[Quoted passage — start]

Normalized Profile (NormalizedProfile)

| Field | Type | Description | |------|------|------| | platform | string | Platform identifier | | username | string | Username or handle | | display_name | string | Display name | | bio | string | Biography or profile summary | | followers | int | Follower count | | following | int | Following count, or null | | posts_count | int | Total content count, or null | | profile_url | string | Profile URL | | verified | bool | Verification status |

Cost Reference (BRONZE Tier)

| Operation | TikTok | Instagram | X/Twitter | YouTube | |------|--------|-----------|---------|---------| | Per post | $0.003 | $0.0023 | $0.0004 | $0.003 | | Bulk 1K items | $3.00 | $2.30 | $0.40 | $3.00 | | Single-item lookup | ~$0.50 (minimum charge) | $0.0023 | $0.05 | $0.003 |

See {baseDir}/references/apify_actors_reference.md for actor inputs, selection guidance, and pricing details.

Notes

  • TikTok has a $0.50 minimum per run, so bulk retrieval is usually more cost-effective than single-item lookups.
  • For X/Twitter, use tweet-scraper when you need 50 or more items and twitter-scraper-lite for smaller batches or single tweets.
  • Instagram comments are limited to 50 comments per post.
  • YouTube comments are not handled by these scripts; use a dedicated YouTube Comments Scraper actor instead.
  • All scripts call the Apify REST API directly and do not rely on the apify-client SDK.

[Quoted passage — finish]

== Your goal ==
According to the social media scraping reference, how many comments per post are Instagram comments limited to?

[Supplied material — start]

Calculated properties

tetragonal V<sub>2</sub>Fe [No. 139], at the lattice parameters of V<sub>2</sub>Ru by DFT-r2SCAN (remark: doubtful) → longitudinal acoustic velocity (polycrystalline average) 6.237 km/s, transverse acoustic velocity v<sub>T</sub> in polycrystalline form 3.736 km/s, Debye temperature from elastic constants 520.7 K
TiS2 [R-3m], at 1 GPa by r2SCAN+D3(BJ) → lattice parameter a 3.389 angstrom, lattice parameter c 18.31 angstrom, crystal density 3.064 g/cm3, mean NN distance 2.409 angstrom, minimum first-shell distance around Ti 2.409 angstrom, largest Ti–ligand distance in the first coordination shell 2.409 angstrom [observed: TiS2 (P-3m1) at ambient pressure: density 3.22 g/cm³ (293 K)]
tetragonal Nb<sub>2</sub>ZrGeO<sub>8</sub> [No. 121] by DFT-r2SCAN → theoretical bandgap 0.00 eV
hexagonal elemental nitrogen [No. 194], biaxially strained by +1% in the (0001) plane by HSE06+D3 → theoretical smallest direct gap 9.361 eV [observed: N2 (Pa-3): optical gap 8.5 eV (film, 6 K, VUV absorption)]
trigonal ordered In<sub>0.625</sub>Ga<sub>0.375</sub>Se [No. 156], uniaxial [11-20] strain of +1% by LAK → theoretical bandgap 1.16 eV
Cu2GeSe3 [Cm] by DFT-r2SCAN → density of electronic states g(E) within roughly 0.4 eV on either side of the Fermi level 0.385 states/eV per atom, isotropic shear modulus μ (Hill approximation) 17.63 GPa, Hill-averaged Young's modulus 48.49 GPa, Poisson's ratio (Hill) 0.376, longitudinal acoustic velocity (polycrystalline average) 3.996 km/s, transverse acoustic velocity v<sub>T</sub> in polycrystalline form 1.783 km/s [observed: Cu2GeSe3 (Imm2): transverse speed of sound 2.41 km/s (298 K, ultrasonic); Cu2GeSe3 (high-temperature cubic, F-43m): longitudinal speed of sound 4.02 km/s (polycrystal, ultrasonic)]
Ca4Ag3Ge [R-3m], -1.6% uniaxial strain along [11-20] by DFT-r2SCAN → average volume per atom 24.4 Å^3/atom
tetragonal carbon bisulfide [No. 136] by r2SCAN+D3(BJ) (remark: doubtful) → harmonic mean of the directional hole effective masses 0.982 m_e
orthorhombic MnGeS<sub>3</sub> [No. 63] by DFT-PBEsol → ΔH<sub>f</sub> -0.26 eV atom⁻¹
orthorhombic Ca<sub>2</sub>Ni<sub>2</sub>Cu [No. 71] by AM05 → density of electronic states g(E) within roughly 0.2 eV on either side of the Fermi level 0.491 states/eV per atom
double perovskite LiLa<sub>2</sub>RuO<sub>6</sub> by DFT-r2SCAN → average volume per atom 12.3 Å^3/atom [observed: volume 12.20 Å³/atom (diffraction)]
Pb2HfTiO6 [I4/mmm] by DFT-HSE06 → theoretical bandgap 3.58 eV
tetragonal CrFe<sub>5</sub>Zn<sub>2</sub> [No. 139] by rVV10 (remark: doubtful) → second-order elastic constant C<sub>13</sub> 119.7 GPa, second-order elastic constant C<sub>33</sub> 224.9 GPa, second-order elastic constant C<sub>44</sub> 129.1 GPa, maximum spin magnetic moment on a single atom 1.780 μB, magnetocrystalline anisotropy energy (positive for an easy axis) 0.097 meV atom⁻¹, uniaxial magnetocrystalline anisotropy constant K<sub>u</sub> (positive for easy axis) 1.315 MJ/m³
C7H6N2 [P21] by sX-LDA → theoretical smallest direct gap 4.109 eV
Au5In2Bi2 [P-3m1], on the lattice of Au5In2Sb2 by DFT-r2SCAN (remark: doubtful) → density of electronic states g(E) within roughly 0.2 eV on either side of the Fermi level 0.373 states/eV per atom
trigonal WTiCo<sub>8</sub>Al<sub>2</sub> [No. 156] by HISS → theoretical bandgap 0.00 eV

[Supplied material — finish]

== Exercise answer ==
50 comments per post